Shudda noted that the method of doing additive checksums by look-up table values makes for some pretty dumb, fast code able to compute things like 256 bit checksums. Just concatenate 16 16-bit checksums, each computed using a different set of tables. Or whatever.

Also thinking about computing a rolling checksum or incremental checksum:

I gather the standard method of distinguishing the difference between, for instance, “xy” and “yx” (which a normal checksum considers equal) is to sum the sum in a separate super-sum. … The final checksum is a combination of the sum and super-sum.

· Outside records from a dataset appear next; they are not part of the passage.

DFT results

HgNa$_{2}$S$_{3}$SeSi (space group Cm, monoclinic); GGA-PBEsol; elastic Debye temperature: 205.4 K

Simulation summary

| compound | symmetry | case | functional | remark | volume [Å³/atom] | observed |
|---|---|---|---|---|---|---|
| ScGaB<sub>2</sub>O<sub>6</sub> | R-3, No. 148 | - | r2SCAN meta-GGA | - | 9.3 | - |
| ScAl<sub>6</sub>BSb<sub>8</sub> | P3m1, No. 156 | - | SevenNet-l3i5 (machine-learned potential) | - | 29.2 | - |
| In4Al2N3As3 | P3m1 | - | DFT (PBEsol) | - | 19.5 | - |
| Ag<sub>3</sub>AsSe<sub>4</sub> | P-43m, No. 215 | - | PET-MAD-S 1.6 (machine-learned potential) | - | 26.3 | - |
| Pt<sub>2</sub>Ag<sub>3</sub> | I4/mmm, No. 139 | - | DFT (PBEsol) | - | 15.9 | - |
| Cr<sub>3</sub>Pt<sub>13</sub> | Amm2, No. 38 | - | r2SCAN meta-GGA | not the ground state | 15.0 | - |
| TaNbPd<sub>6</sub> | P2<sub>1</sub>/m, No. 11 | at 2 GPa | r2SCAN meta-GGA | - | 15.2 | - |
| PbHg<sub>3</sub>SSe<sub>3</sub> | P3m1, No. 156 | (0001)-plane biaxial strain: -1.5% | vdW-DF3-opt2 | - | 30.5 | - |
| SrZrSb | I4/mmm, No. 139 | (001)-plane biaxial strain: +2.4% | MACE-MPA-0 (machine-learned potential) | - | 30.1 | - |
| Ru4Fe2NiAl7 | C2/m | - | DFT (PBEsol) | - | 12.6 | - |
| V3In | P4/mmm | - | HISS | - | 14.8 | - |
| Sr<sub>2</sub>Au<sub>6</sub>Pb | Fm-3m, No. 225 | - | DFT (PBEsol) | - | 24.0 | - |
| GdAgOSe | P4/nmm, No. 129 | - | HSE06 hybrid DFT | - | 18.7 | - |
| LuFe<sub>2</sub>CoC | P4/mmm, No. 123 | - | HSE06 hybrid DFT | - | 13.4 | - |
| HfSi2 | P6222 | - | DFT-LDA | - | 15.4 | HfSi2 (Cmcm): volume 16.23 Å³/atom (diffraction) |
| CrWCo<sub>10</sub> | Cm, No. 8 | - | PET-OMat-S (machine-learned potential) | - | 11.2 | - |
| PtLi<sub>8</sub> | I4/mmm, No. 139 | (001)-plane biaxial strain: -1.2% | PET-OMAD-S (machine-learned potential) | - | 16.4 | - |
| TaCrIr<sub>6</sub> | P4/mmm, No. 123 | - | DFT (PBEsol) | - | 14.1 | - |
| SrAg<sub>6</sub>As<sub>2</sub> | P4/mmm, No. 123 | at 12 GPa | OFR2 | - | 17.4 | - |
| Sr<sub>2</sub>Ni<sub>2</sub>SnSi<sub>3</sub> | Cm, No. 8 | [100] axis strained uniaxially by +0.75% | DFT (PBEsol) | - | 19.3 | - |
| KAuPSe<sub>3</sub> | C2/m, No. 12 | [100] axis strained uniaxially by +1.2% | HSE06 hybrid DFT | - | 28.9 | - |
| Pd<sub>7</sub>Pb | Fm-3m, No. 225 | at 6 GPa | EAM (force field) | - | 15.7 | - |
| TaNb<sub>6</sub> | I4/mmm, No. 139 | (001)-plane biaxial strain: +2.4% | HSE06 hybrid DFT | - | 18.2 | - |
| Ti<sub>2</sub>Ag<sub>5</sub> | R-3m, No. 166 | - | EAM (force field) | - | 17.4 | - |
| Mn<sub>2</sub>Au<sub>4</sub>Ag<sub>3</sub> | C2/m, No. 12 | - | HSE06 hybrid DFT | - | 17.3 | - |
| MgTiO<sub>3</sub> perovskite | Pnma, No. 62 | - | HSE06 hybrid DFT | - | 9.8 | MgTiO3 (R-3): volume 10.25 Å³/atom (diffraction) |
| BaIr2BAs | I4mm | - | PET-OMAD-S (machine-learned potential) | - | 19.0 | - |
| α′-CoFe | - | - | optB86b-vdW | - | 11.2 | volume 11.66 Å³/atom (diffraction) |
| Y<sub>3</sub>Ni<sub>4</sub>As<sub>4</sub> | Immm, No. 71 | - | r2SCAN meta-GGA | - | 17.1 | - |
| Ba<sub>2</sub>PbTe<sub>3</sub> | P-3m1, No. 164 | (0001)-plane biaxial strain: +1% | PET-MAD-S 1.6 (machine-learned potential) | - | 40.9 | - |
| In6As5Sb | P3m1 | - | r2SCAN+D3(BJ) | - | 29.2 | - |
| V<sub>5</sub>Rh<sub>6</sub>Ni | Immm, No. 71 | [100] axis strained uniaxially by -1% | HSE06 hybrid DFT | - | 13.0 | - |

The super-sum effectively indexes the position of each byte by shifting the byte’s value up in the super-sum as a function of how far back the byte is in the data stream. Pulling the byte’s effect out of the super-sum is easy: subtract the byte’s value times the length of the rolling data block. Let’s presume the byte-value multiple is precomputed.

Off hand, I don’t see anything wrong with wrapping the sums something like this (Warning: vanilla C carry bit kludge ahead.):

byte b uint32 sum_of_sums, sum sum += table[b] sum = (sum >> 16) + (sum & 0xffff) sum_of_sums += sum sum_of_sums = (sum_of_sums >> 16) + (sum_of_sums & 0xffff)

Yes, in this 16-bit example if you have more than 64k bytes of data you could have a problem, but you’d have a problem if the overflow goes to the bit bucket. And, anyway, you’d probably want to use 31 bits or 32 bits in a real application, giving you a 2-4 gig of data without overflow. Etc.